■ What you have to do ■
Transcribe every record verbatim.
Input START
Relaxed surfaces of InSbRb (P-3m1)

Miller indices refer to the conventional cell with roughly a = 4.8 Å, c = 12.0 Å. A slab's termination, or an adsorbate's site, needn't be the most stable one. Unless it was free, the lattice is the bulk crystal's, which may come from another functional.

A (0001) slab (2 In, 2 Rb and 2 Sb atoms), relaxed in r2SCAN+rVV10:
6
Lattice="4.6474 0 0 -2.3237 4.0247 0 0 0 25.4261" pbc="T T F"
Rb 0 2.683 8.009
Sb 2.324 1.342 10.23
In 0 0 11.312
In 0 0 14.114
Sb 0 2.683 15.196
Rb 2.324 1.342 17.417
Relaxed structures: FeCo3PtNi3

In FeCo3PtNi3, one Co atom in 12 (next to 4 Co, 4 Ni and 4 Pt) was replaced by Al, Mn or Cu. All runs used one cell of 32 atoms, in which the atoms and the lattice relaxed.

Al substituting for Co (next to 4 Co, 4 Ni and 4 Pt) in FeCo3PtNi3 (P-4m2), 1 in 12, spin-polarized, relaxed in PBEsol (VASP):
{"group": "I-4m2", "cell": {"a": 7.153, "c": 14.021}, "sites": [["Al", "2a", 0, 0, 0], ["Co", "2b", 0, 0, 0.5], ["Co", "4f", 0, 0.5, 0.5008], ["Co", "8i", 0, 0.2509, 0.6296], ["Co", "8i", 0, 0.2565, 0.1316], ["Fe", "8h", 0.2499, 0.2501, 0.75], ["Ni", "2c", 0, 0.5, 0.25], ["Ni", "2d", 0, 0.5, 0.75], ["Ni", "4e", 0, 0, 0.2495], ["Ni", "8i", 0, 0.2484, 0.3701], ["Ni", "8i", 0, 0.2521, 0.869], ["Pt", "8g", 0.2498, 0.2498, 0.5]]}

Mn substituting for Co (next to 4 Co, 4 Ni and 4 Pt) in FeCo3PtNi3 (P-4m2), 1 in 12, spin-polarized, relaxed in PBEsol (VASP):
{"group": "I-4m2", "cell": {"a": 7.166, "c": 13.953}, "sites": [["Co", "2b", 0, 0, 0.5], ["Co", "4f", 0, 0.5, 0.5002], ["Co", "8i", 0, 0.2507, 0.6295], ["Co", "8i", 0, 0.2552, 0.1304], ["Fe", "8h", 0.2495, 0.2505, 0.75], ["Mn", "2a", 0, 0, 0], ["Ni", "2c", 0, 0.5, 0.25], ["Ni", "2d", 0, 0.5, 0.75], ["Ni", "4e", 0, 0, 0.2491], ["Ni", "8i", 0, 0.2487, 0.3702], ["Ni", "8i", 0, 0.2514, 0.8702], ["Pt", "8g", 0.2491, 0.2491, 0.5]]}

Cu substituting for Co (next to 4 Co, 4 Ni and 4 Pt) in FeCo3PtNi3 (P-4m2), 1 in 12, spin-polarized, relaxed in PBEsol (VASP):
{"group": "I-4m2", "cell": {"a": 7.148, "c": 13.994}, "sites": [["Co", "2b", 0, 0, 0.5], ["Co", "4f", 0, 0.5, 0.5006], ["Co", "8i", 0, 0.2501, 0.6294], ["Co", "8i", 0, 0.2525, 0.1302], ["Cu", "2a", 0, 0, 0], ["Fe", "8h", 0.25, 0.25, 0.25], ["Ni", "2c", 0, 0.5, 0.25], ["Ni", "2d", 0, 0.5, 0.75], ["Ni", "4e", 0, 0, 0.2495], ["Ni", "8i", 0, 0.2495, 0.37], ["Ni", "8i", 0, 0.2515, 0.8698], ["Pt", "8g", 0.2487, 0.2487, 0.5]]}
Input END
■ Result of this task ■
Relaxed surfaces of InSbRb (P-3m1)

Miller indices refer to the conventional cell with roughly a = 4.8 Å, c = 12.0 Å. A slab's termination, or an adsorbate's site, needn't be the most stable one. Unless it was free, the lattice is the bulk crystal's, which may come from another functional.

A (0001) slab (2 In, 2 Rb and 2 Sb atoms), relaxed in r2SCAN+rVV10:
6
Lattice="4.6474 0 0 -2.3237 4.0247 0 0 0 25.4261" pbc="T T F"
Rb 0 2.683 8.009
Sb 2.324 1.342 10.23
In 0 0 11.312
In 0 0 14.114
Sb 0 2.683 15.196
Rb 2.324 1.342 17.417
Relaxed structures: FeCo3PtNi3

In FeCo3PtNi3, one Co atom in 12 (next to 4 Co, 4 Ni and 4 Pt) was replaced by Al, Mn or Cu. All runs used one cell of 32 atoms, in which the atoms and the lattice relaxed.

Al substituting for Co (next to 4 Co, 4 Ni and 4 Pt) in FeCo3PtNi3 (P-4m2), 1 in 12, spin-polarized, relaxed in PBEsol (VASP):
{"group": "I-4m2", "cell": {"a": 7.153, "c": 14.021}, "sites": [["Al", "2a", 0, 0, 0], ["Co", "2b", 0, 0, 0.5], ["Co", "4f", 0, 0.5, 0.5008], ["Co", "8i", 0, 0.2509, 0.6296], ["Co", "8i", 0, 0.2565, 0.1316], ["Fe", "8h", 0.2499, 0.2501, 0.75], ["Ni", "2c", 0, 0.5, 0.25], ["Ni", "2d", 0, 0.5, 0.75], ["Ni", "4e", 0, 0, 0.2495], ["Ni", "8i", 0, 0.2484, 0.3701], ["Ni", "8i", 0, 0.2521, 0.869], ["Pt", "8g", 0.2498, 0.2498, 0.5]]}

Mn substituting for Co (next to 4 Co, 4 Ni and 4 Pt) in FeCo3PtNi3 (P-4m2), 1 in 12, spin-polarized, relaxed in PBEsol (VASP):
{"group": "I-4m2", "cell": {"a": 7.166, "c": 13.953}, "sites": [["Co", "2b", 0, 0, 0.5], ["Co", "4f", 0, 0.5, 0.5002], ["Co", "8i", 0, 0.2507, 0.6295], ["Co", "8i", 0, 0.2552, 0.1304], ["Fe", "8h", 0.2495, 0.2505, 0.75], ["Mn", "2a", 0, 0, 0], ["Ni", "2c", 0, 0.5, 0.25], ["Ni", "2d", 0, 0.5, 0.75], ["Ni", "4e", 0, 0, 0.2491], ["Ni", "8i", 0, 0.2487, 0.3702], ["Ni", "8i", 0, 0.2514, 0.8702], ["Pt", "8g", 0.2491, 0.2491, 0.5]]}

Cu substituting for Co (next to 4 Co, 4 Ni and 4 Pt) in FeCo3PtNi3 (P-4m2), 1 in 12, spin-polarized, relaxed in PBEsol (VASP):
{"group": "I-4m2", "cell": {"a": 7.148, "c": 13.994}, "sites": [["Co", "2b", 0, 0, 0.5], ["Co", "4f", 0, 0.5, 0.5006], ["Co", "8i", 0, 0.2501, 0.6294], ["Co", "8i", 0, 0.2525, 0.1302], ["Cu", "2a", 0, 0, 0], ["Fe", "8h", 0.25, 0.25, 0.25], ["Ni", "2c", 0, 0.5, 0.25], ["Ni", "2d", 0, 0.5, 0.75], ["Ni", "4e", 0, 0, 0.2495], ["Ni", "8i", 0, 0.2495, 0.37], ["Ni", "8i", 0, 0.2515, 0.8698], ["Pt", "8g", 0.2487, 0.2487, 0.5]]}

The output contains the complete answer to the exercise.